THE ino_t SIZE IS FIXED IN GCC-3.2/NEWLIB-1.10.0-2 DISTRIBUTED BY
OAR.
o You may work around most filesystem bugs by observing the following
rules:
* never use chroot() (fixed by the patch)
* never use getpwent(), getgrent() & friends - they are NOT THREAD
safe (fixed by the patch)
* NEVER use rtems_libio_share_private_env() - not even with the
patch applied. Just DONT - it is broken by design.
* All threads who have their own userenv (who have called
rtems_libio_set_private_env()) SHOULD 'chdir("/")' before
terminating. Otherwise, (i.e. if their cwd is on NFS), it will
be impossible to unmount the NFS involved.
o The patch slightly changes the semantics of 'getpwent()' and
'getgrent()' & friends (to what is IMHO correct anyways - the patch is
also needed to fix another problem, however): with the patch applied,
the passwd and group files are always accessed from the 'current' user
environment, i.e. a thread who has changed its 'root' or 'uid' might
not be able to access these files anymore.
o NOTE: RTEMS 'mount()' / 'unmount()' are NOT THREAD SAFE.
o The NFS protocol has no 'append' or 'seek_end' primitive. The client
must query the current file size (this client uses cached info) and
change the local file pointer accordingly (in 'O_APPEND' mode).
Obviously, this involves a race condition and hence multiple clients
writing the same file may lead to corruption.

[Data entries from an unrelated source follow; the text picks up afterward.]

Simulation summary

| Crystal | Space group | Case | Theory | Remark | Result |
|---|---|---|---|---|---|
| Ba2GeO2Te2 | P21/m | - | DFT (PBEsol) | - | incompressibility 39 GPa |
| Sc3Zn2Ga | P4/mmm | neutral Sc vacancy (next to 4 Ga and 4 Zn), 24-atom cell | HISS | - | average DOS within approximately ±0.4 eV of the Fermi level 0.486 states/eV per atom |
| HgPb2MgSe4 | I-42m | - | HSE06 hybrid DFT | - | average volume per atom 34 A^3/atom |
| kesterite ZnCu2GeTe4 | - | In_Cu (site 1 of 2), 1/10 substitution | MACE-MPA-0 (machine-learned potential) | - | substitutional energy -0.1 eV |
| monoclinic tungsten diphosphide | - | Bi_P (6-fold site), 1/24 substitution | r2SCAN meta-GGA | - | unit-cell edge length a 8.571 Å; b 3.215 Å; unit-cell edge length c 7.508 Å; average nearest-neighbor distance at the 6-coordinate dopant site 2.715 Å; atomic volume change ΔΩ/Ω0 2.582 % |
| CdBa2S3 | Pnma | Sr_Ba (10-fold site), 1/16 substitution | HSE06 hybrid DFT | - | calculated maximum bandgap in the neighbourhood of the Fermi energy 3.167 eV; calculated highest occupied to lowest unoccupied eigenvalue gap 3.167 eV |
| rock-salt ZnO | Fm-3m | Cd substituting for Zn, 1 in 16 | vdW-DF2 | doubtful: it includes the strain energy of another functional's geometry | substitutional energy 1.0 eV |
| SnNiPtSc | F-43m | Zr_Sc, 1/8 substitution | MACE-MPA-0 (machine-learned potential) | - | substitutional energy 0.4 eV |
| AcNaPo2 (11-20) surface | R-3m | 12.0 Å thin film | HSEsol | doubtful: it includes the strain energy of another functional's geometry | surface energy γ 0.6 J/m2 |
| PdTaTiHf (110) surface | P4mm | 4.6 Å thin film | r2SCAN meta-GGA | - | surface energy γ 2.0 J/m2 |
| ordered Al0.5Ga3.5C3 | Pm | - | HLE16 | doubtful | CBM effective mass 0.27 m0 |
| ZnKSb (11-20) surface | P63/mmc | 9.0 Å thin film | HSE06 hybrid DFT | - | ⟨dNN⟩ 2.831 Å; geometric slab thickness excluding atomic radii 7.290 Å; shortest interatomic distance d_min 2.485 Å |
| Ag3Pd (10-11) surface | P63/mmc | 10.1 Å thin film | LDA (VWN) | - | average DOS within approximately ±0.2 eV of the Fermi level 0.269 states/eV per atom |
| Ni5Si | Cmmm | V_Ni (q = 0) (site 3 of 3), supercell of 36 atoms | DFT (PBEsol) | - | average outward displacement of the defect's nearest neighbors -0.037 Å; displacement d_max of the most displaced host atom 0.194 Å |
| low cristobalite (silica) | - | V_Si (q = 0), supercell of 24 atoms | r2SCAN meta-GGA | - | energy at which optical absorption first reaches 10 per micrometre 1.714 eV; optical reflectivity at a wavelength of 589 nm 11.47 %; index of refraction at 589 nm 1.615; extinction coefficient k at 589 nm 0.677; index of refraction at 193 nm 1.478; extinction coefficient k at 193 nm 0.009 |
| Al2IrLa | R3m | Ni_Ir, 1/16 substitution | vdW-DF2 | - | average DOS within approximately ±0.4 eV of the Fermi level 0.682 states/eV per atom |
| ordered GaSe0.5S0.5 | Imm2 | 2D sheet, 2-layer-thick film | r²SCAN+D3(BJ) | doubtful | CBM effective mass 0.37 m0 |
| ordered In1.5Ga2.5C3 | Pm | - | DFT (PBEsol) | - | average volume per atom 14 A^3/atom |
| CdSn2Se2S | I4/mmm | - | TM | doubtful: it includes the strain energy of another functional's geometry | CdSn2S3–CdSn2Se3 mixing energy (I4/mmm endmembers as reference) 6.821 meV/atom |
| SrCaPd2P2 | Pmm2 | - | MACE-MPA-0 (machine-learned potential) | doubtful: the cell and its end members may not have kept one structure | CaPdP–SrPdP mixing energy (Pmc21 endmembers as reference) -0.822 meV/atom |
| Ba2NaO6At | Fm-3m | - | r2SCAN meta-GGA | - | average volume per atom 15 A^3/atom |
| Al4Ti12C7P | P-3m1 | middle pair | r2SCAN meta-GGA | - | average DOS within approximately ±0.4 eV of the Fermi level 0.344 states/eV per atom |
| VNICl3 | - | S_Cl (site 3 of 3) in a sheet, with 16.7% sulfur | HSE06 hybrid DFT | doubtful | work function Φ 6.9 eV |
| Zr3S2Se3Te | - | Se_Zr (q = 0) (next to 1 S, 4 Se and 1 Te) in a sheet, relative to the pure elements, supercell of 27 atoms | vdW-DF3-opt2 | doubtful: it includes the strain energy of another functional's geometry | formation energy E_f 4.8 eV |
| Rb4Hg2O | C2/m | (110) surface, 12.4 Å film | vdW-DF3-opt2 | doubtful: it includes the strain energy of another functional's geometry | surface energy γ 0.2 J/m2 |
| Al2MgSe2Te2 | C2 | - | DFT (PBEsol) | - | Debye temperature derived from elastic moduli 220.6 K |
| Mn4CoTe6 | R-3 | - | DFT (PBEsol) | - | Poisson's ratio νH in the Hill approximation 0.223; longitudinal sound speed in the polycrystalline material 3.562 km s⁻¹; transverse sound velocity vt of the polycrystalline aggregate 2.127 km s⁻¹; Debye temperature derived from elastic moduli 257.1 K |
| CuScCa2O6 | Fm-3m | - | HSE06 hybrid DFT | doubtful: it includes the strain energy of another functional's geometry | ΔEf -1.9 eV atom⁻¹ |
| NbNaS6 | Cc | Te_S (site 1 of 6), 1/24 substitution | HISS | - | calculated maximum bandgap in the neighbourhood of the Fermi energy 2.715 eV; calculated highest occupied to lowest unoccupied eigenvalue gap 2.715 eV |
| Ge2Sb4Se3Te5 | Cm | I_Se (next to 3 Sb), 1/9 substitution | DFT-LDA | doubtful: it includes the strain energy of another functional's geometry | substitutional energy 0.0 eV |
| ordered SnS0.5Se1.5 | P1 | Te_Se (site 5 of 6), 1/12 substitution | RS-DDH | - | calculated maximum bandgap in the neighbourhood of the Fermi energy 1.058 eV; calculated highest occupied to lowest unoccupied eigenvalue gap 1.058 eV |
| CdClI | - | sheet | HISS | - | calculated maximum bandgap in the neighbourhood of the Fermi energy 4.407 eV; calculated highest occupied to lowest unoccupied eigenvalue gap 4.407 eV |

First-principles data

At the DFT-PBEsol level, a rhombohedral Br3 In1 Sn1(11-20) slab (No. 148) (7.8 Å thin film) shows an electron affinity χ of 3.58 eV.
At the r²SCAN+D3(BJ) level, a tetragonal F6 K2 Na1 Sc1(100) slab (No. 87) (8.9 Å thin film) shows an electron affinity χ of 1.55 eV.
At the DFT-r2SCAN level, Ir(Rh) in a sheet of Rh1 S3 Sb1 (1 in every 8 substituted) shows an electron affinity χ of 4.75 eV.
According to WC, a monoclinic Cs2 Se4 Sr1 Zn2(010) slab (No. 12) (6.3 Å thin film) has an electron affinity χ of 2.70 eV.
According to DFT (LDA), a sheet of ZrP2O6F2 (P-3m1) (1 layer) has an electron affinity χ of 3.97 eV.
At the r²SCAN+D3(BJ) level, a monoclinic Mg3 Mo1 N4(110) slab (No. 12) (11.2 Å thin film) shows an electron affinity χ of 2.52 eV.
At the vdW-DF-C09 level, a tetragonal Br5 Cs2 Ni1(100) slab (No. 107) (15.0 Å thin film) shows an electron affinity χ of 5.26 eV.
At the TM level, a rhombohedral As1 Hg1 Sb1(11-20) slab (No. 160) (7.8 Å thin film) shows an electron affinity χ of 4.02 eV.
According to DFT-r2SCAN, a rhombohedral Na2 O6 Te1 Zr1(11-20) slab (No. 148) (11.1 Å thin film) has an electron affinity χ of 4.03 eV.
According to DFT-PBEsol, the (100) surface of RbKMgH4 (I4mm) (8.1 Å film) has an electron affinity χ of 0.81 eV.
At the r²SCAN+D3(BJ) level, a cubic Hf1 S2(001) slab (No. 227) (5.1 Å thin film) shows an electron affinity χ of 4.38 eV.
According to DFT-HSE06, a cubic Br6 Cs2 Np1(111) slab (No. 225) (12.7 Å thin film) has an electron affinity χ of 3.83 eV.
According to HISS, an orthorhombic Pb2 Se1 Te1(100) slab (No. 31) (11.4 Å thin film) has an electron affinity χ of 3.96 eV.
According to DFT-HSE06, the (110) surface of K2OsBr6 (C2/m) (11.7 Å film) has an electron affinity χ of 4.80 eV.
At the DFT-HSE06 level, a rhombohedral Bi1 I1 Sr2(11-20) slab (No. 166) (7.3 Å thin film) shows an electron affinity χ of 2.92 eV.
At the HSE06+D3 level, a freestanding sheet of monoclinic Bi1 In2 Sb3 Te9 (No. 8) (2-layer) shows an electron affinity χ of 4.76 eV.
At the DFT-PBEsol level, an orthorhombic Be1 S2 Zn1(010) slab (No. 31) (14.5 Å thin film) shows an electron affinity χ of 3.31 eV.
According to HISS, a tetragonal As3 B1 Ga2(100) slab (No. 119) (9.4 Å thin film) has an electron affinity χ of 4.34 eV.
According to r²SCAN+D3(BJ)+SOC, a hexagonal C2 Sc4 Se1 Sn1(11-20) slab (No. 187) (8.5 Å thin film) has an electron affinity χ of 3.47 eV.
At the TASK level, the (100) surface of HgSe (Pmmn) (10.8 Å film) shows an electron affinity χ of 4.50 eV.
According to PBEsol+D3(BJ), a monoclinic Ag1 Cd2 Ga1 Se4(010) slab (No. 8) (8.4 Å thin film) has an electron affinity χ of 4.20 eV.
According to DFT-r2SCAN, an ilmenite-type CaSnO3(10-11) slab (18.2 Å thin film) has an electron affinity χ of 2.45 eV.
At the DFT-r2SCAN level, the (11-20) surface of MgHg3ZnTe5 (R3m) (9.1 Å film) shows an electron affinity χ of 3.96 eV.
At the TASK level, the (11-20) surface of RbAlSbH (R3m) (13.1 Å film) shows an electron affinity χ of 1.77 eV.
At the DFT-r2SCAN level, a (100)-oriented film of Br4 Ca1 K2 (roughly 12 angstroms thick, using the ordered phase's crystallographic axes, outermost bromine atoms replaced by iodine) shows an electron affinity χ of 1.50 eV.
At the DFT-PBEsol level, the (100) surface of CsAlSe2 (C2/c) (10.6 Å film) shows an electron affinity χ of 2.46 eV.
According to DFT-PBEsol, a sheet of PbSnTe2 (Amm2) (2 layers) (remark: doubtful) has an electron affinity χ of 3.38 eV.
At the BEEF-vdW level, a rhombohedral Hg1 In1 P1 Se1(11-20) slab (No. 160) (12.6 Å thin film) shows an electron affinity χ of 4.84 eV.
According to HSE06+D3(BJ), a freestanding sheet of trigonal I1 Sc1 Te1 (No. 156) (2-layer) (remark: doubtful) has an electron affinity χ of 3.28 eV.
According to DFT-HSE06, a trigonal Ba1 Ga1 H1 Sn1(11-20) slab (No. 156) (6.8 Å thin film) (remark: doubtful: the cells may differ in a second way, such as a distortion that only some of them made, so their differences needn't come from the stated change) has an electron affinity χ of 3.66 eV.
According to DFT (LDA), a tetragonal Mg1 Si1 Te4 Tl2(100) slab (No. 121) (16.7 Å thin film) has an electron affinity χ of 4.90 eV.
According to DFT-r2SCAN, the (100) surface of Cu2InAlS2Se2 (C2) (8.3 Å film) has an electron affinity χ of 3.81 eV.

IV Licensing & Disclaimers
--------------------------
NFS is distributed under the SLAC License - consult the
separate 'LICENSE' file.
Government disclaimer of liability
- - - - - - - - - - - - - - - - -
Neither the United States nor the United States Department of Energy,
nor any of their employees, makes any warranty, express or implied,
or assumes any legal liability or responsibility for the accuracy,
completeness, or usefulness of any data, apparatus, product, or process
disclosed, or represents that its use would not infringe privately
owned rights.
Stanford disclaimer of liability
- - - - - - - - - - - - - - - - -
Stanford University makes no representations or warranties, express or
implied, nor assumes any liability for the use of this software.
Maintenance of notice
- - - - - - - - - - -
In the interest of clarity regarding the origin and status of this
software, Stanford University requests that any recipient of it maintain
this notice affixed to any distribution by the recipient that contains a
copy or derivative of this software.